# BRIEF
The answer should be each line from the entries below that has the word "sites" in it.

[Collected data]
compound; symmetry; system; functional; remark; result
VZrHf₂N₄; R3m, #160; Ti_Hf defect (site 2 of 2), 1/8 substitution; r2SCAN; doubtful: the cells may differ in a second way, such as a distortion that only some of them made, so their differences needn't come from the stated change; density of states within about 0.4 eV of the Fermi energy 0.366 states/eV per atom
KNa2Sb; Fm-3m; (110) surface, 13.6 Å film; rev-vdW-DF2; -; valence band maximum below the vacuum level 3.4 eV
CuPt₂Mo (110); P4/mmm, #123; 3.9 Å thick film; HISS; doubtful: it includes the strain energy of another functional's geometry; γ_surf 2.4 J/m2
Zn₂BeTe₃ (100); Imm2, #44; 8.4 Å thick film; PBEsol; -; electron affinity χ 3.3 eV
Hf₃Co₂Ge₄ (010); C2/m, #12; 4.0 Å thick film; PBEsol; -; electron work function 4.5 eV
Cu₃Ag₂Co (112̄0); P3̄m1, #164; 8.0 Å thick film; LDA; -; "density of states within about 0.2 eV of the Fermi energy 1.053 states/eV per atom; highest spin magnetic moment among all atomic sites 0.000 Bohr magnetons"
Ti4VPd3; P4/mmm; -; r2SCAN; -; density of states within about 0.4 eV of the Fermi energy 1.064 states/eV per atom
NiIrY₂B₂N₂; P4̄m2, #115; Yᵢ⁰ defect, 32 atoms/cell; r2SCAN; -; maximum host-atom displacement Δr_max 0.416 Å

Computed values

r²SCAN predicts that NiCoAs2S2 [P2_1] has a density of 6.16 g/cm³, an energy above competing phases of 14 meV/atom, a cohesive energy of 3.92 eV/atom and a states at Fermi level of 0.21 per eV per atom.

Formula & Space group & observed & Theory & Electronic permittivity by r2SCAN \\
\hline
Nowotny–Juza lithium zinc phosphide & - & - & r2SCAN meta-GGA & 8.75 \\
Bi2Ga4S9 & P21/m & - & r2SCAN meta-GGA & 8.66 \\
chalcopyrite LiGaTe2 & I-42d & - & r2SCAN meta-GGA & 6.66 \\
monoclinic Ga$_{2}$Ca$_{3}$P$_{4}$ & C2/c & - & r2SCAN meta-GGA & 8.63 \\
orthorhombic calcium chloride (CaCl$_{2}$) & Pbca & - & r2SCAN meta-GGA & 2.93 \\
cubic Hg$_{3}$OCl$_{4}$ & P2$_{1}$3 & - & r2SCAN meta-GGA & 3.98 \\
MoO2(NO3)2 & P21/c & - & r2SCAN meta-GGA & 2.94 \\
delta-bismuth triborate & - & BiB3O6 (monoclinic, C2): electronic permittivity 2.9 (single crystal, along b, 300 K, polarized IR reflectivity) & r2SCAN meta-GGA & 4.15 \\
orthorhombic GaLa$_{3}$Se$_{6}$ & Cmc2$_{1}$ & - & r2SCAN meta-GGA & 6.56 \\
monoclinic AlGa$_{2}$AsSe$_{3}$ & Cm & - & r2SCAN meta-GGA & 7.26 \\
tetragonal ZnCd$_{2}$MgSe$_{4}$ & I$\bar{4}$ & - & r2SCAN meta-GGA & 5.77 \\
orthorhombic AlAuCd$_{2}$S$_{4}$ & Fmm2 & - & r2SCAN meta-GGA & 5.60 \\
monoclinic Tb$_{2}$PbTe$_{4}$ & P2/m & - & r2SCAN meta-GGA & 9.54 \\
tetragonal Sr$_{3}$GeO$_{5}$ & I4/mcm & - & r2SCAN meta-GGA & 3.42 \\
orthorhombic BeGeN$_{2}$ & Pca2$_{1}$ & - & r2SCAN meta-GGA & 5.12 \\
elpasolite YNaRb$_{2}$F$_{6}$ & - & - & r2SCAN meta-GGA & 2.06 \\
MgCd3S4 & P-4m2 & - & r2SCAN meta-GGA & 4.97 \\
tetragonal ZnLa$_{2}$BaO$_{5}$ & I4/mcm & - & r2SCAN meta-GGA & 4.45 \\
Cu2BeSiTe4 & I-42m & - & r2SCAN meta-GGA & 10.71 \\
monoclinic titanium pyroarsenate (TiAs$_{2}$O$_{7}$) & C2/c & - & r2SCAN meta-GGA & 4.01 \\
monoclinic AlGa$_{2}$Te$_{3}$ & C2/m & - & r2SCAN meta-GGA & 7.28 \\
wurtzite-derived zinc silicon nitride & - & - & r2SCAN meta-GGA & 4.79 \\
GaAlSb2 & R3m & - & r2SCAN meta-GGA & 12.50 \\
Cd4ZnTe5 & R3m & - & r2SCAN meta-GGA & 7.60 \\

In2GaP3 in Immm, #71, in the In2GaAs3 lattice | HSE06 | calculated band-gap energy 0.00 eV
CoRhAg14 in Cmmm | HSE06 | calculated band-gap energy 0.00 eV
Fe2NiB in I-4, #82 | HSE06 | calculated band-gap energy 0.00 eV
V3W2C2N3 in R3m, #160 | LDA | calculated band-gap energy 0.00 eV
vacancy-ordered double perovskite Cs2TeBr6 in Fm-3m, +1.5% uniaxial strain along [001] | AM05 | calculated band-gap energy 2.19 eV [lab value: unstrained Cs2TeBr6 (Fm-3m): optical gap = 2.68 eV (powder, UV-visible absorption)]
C18H8N4O2 in C2/m, #12, ε_[100] = -1%, uniaxial | DD-PBE0 | calculated band-gap energy 3.66 eV
V2Se3SH2 in Pm, #6 | HSE06+D3 | calculated band-gap energy 1.56 eV
CuMn2O4 in Fd-3m, #227, moments at tetrahedral angles | LDA | calculated band-gap energy 0.00 eV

DFT results

Cs2GeCl5Br [I4mm] (+1.6% uniaxial strain along [110]) was studied in PBEsol, where its energy relative to the unstrained cell equals 0.304 meV/atom and its uniaxial stress, positive in tension equals 0.202 GPa.

orthorhombic Ga2BN2P [#44] (under uniaxial strain of +2% in the [001] direction) was studied in r2SCAN, where its energy relative to the unstrained cell equals 3.623 meV/atom and its uniaxial stress, positive in tension equals 5.094 GPa.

Simulation summary

We ran r2SCAN+rVV10 on the reaction SiHCl(g) → SiHCl* (addition to dangling bonds; the Si atom bridges the two sites) at the two atoms of one dimer (bare Si and bare Si) on otherwise chlorine-terminated Si(001)-2×1 surface (2.36 nm² supercell) and found that its zero-point correction to the reaction energy (from the separated reactants to the product) is 0.11 eV.
When the reaction SiH3CH3(g) → SiH2CH3* + H* (dissociative adsorption; SiH2CH3 goes to the Ge atom and H to the Si atom) at neighbouring atoms of two dimers in one row (bare Si and bare Ge) on clean Si(001)-2×1 (2.36 nm² cell) is calculated with r2SCAN+rVV10 (remark: a state with two lone dangling bonds may have a lower, spin-polarized form), the ZPE contribution to the overall reaction energy, from the separated reactants to the product is 0.04 eV.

Simulation summary

PBEsol gives cubic CaHoPd2 (space group Fm-3m, no. 225) (+3% biaxial strain in the (001) plane, other dimensions held) (remark: not the ground state) a mean distance to the nearest neighbour of 3.057 Å, a shortest distance from Ho to its first shell of neighbours of 3.057 Å and a longest distance from Ho to its first shell of neighbours of 3.057 Å.

PBE predicts that orthorhombic MgGa2As2 (space group Cmmm, no. 65) (on the lattice of CdGa2As2) (remark: doubtful) has a density of states within about 0.2 eV of the Fermi level of 0.364 states/eV per atom.

PET-OMat-S (machine-learned potential) predicts that rhombohedral Ti2Mo2C3 (space group R3m, no. 160) (-1% biaxial strain in the (0001) plane) has an energy relative to the unstrained cell of 3.207 meV/atom and a mean in-plane stress, positive in tension of -4.750 GPa.

PBEsol0 predicts that monoclinic CdMnTe2 (space group Cm, no. 8) (-1.5% biaxial strain in the (001) plane) has a largest spin moment on one atom of 4.411 μB.

PBE gives Mn6IrFeN2 (space group Fm-3m) (+2.4% biaxial strain in the (001) plane, other dimensions held) (remark: doubtful) a density of states within about 0.2 eV of the Fermi level of 0.984 states/eV per atom, a spin polarisation near the Fermi level of 15.13 %, a largest spin moment on one atom of 2.589 μB, an energy relative to the unstrained cell of -59.35 meV/atom and a mean in-plane stress, positive in tension of 1.022 GPa.

PET-OMat-S (machine-learned potential) gives rhombohedral Pt3CuAl4 (space group R3, no. 146) a volume of 14.6 Å³ per atom.

PBE+U gives tetragonal Ca3VO4F (space group I4/mcm, no. 140) a net moment of 0.22 μB per atom.

PBEsol predicts that tetragonal Sr2TiNbO6 (space group P4/mmm, no. 123) (+1.6% uniaxial strain along [001], other dimensions held) has a density of states within about 0.2 eV of the Fermi level of 0.194 states/eV per atom, an energy relative to the unstrained cell of 3.416 meV/atom and a uniaxial stress, positive in tension of 5.313 GPa.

# RESULT OF THE EXERCISE
Cu₃Ag₂Co (112̄0); P3̄m1, #164; 8.0 Å thick film; LDA; -; "density of states within about 0.2 eV of the Fermi energy 1.053 states/eV per atom; highest spin magnetic moment among all atomic sites 0.000 Bohr magnetons"
We ran r2SCAN+rVV10 on the reaction SiHCl(g) → SiHCl* (addition to dangling bonds; the Si atom bridges the two sites) at the two atoms of one dimer (bare Si and bare Si) on otherwise chlorine-terminated Si(001)-2×1 surface (2.36 nm² supercell) and found that its zero-point correction to the reaction energy (from the separated reactants to the product) is 0.11 eV.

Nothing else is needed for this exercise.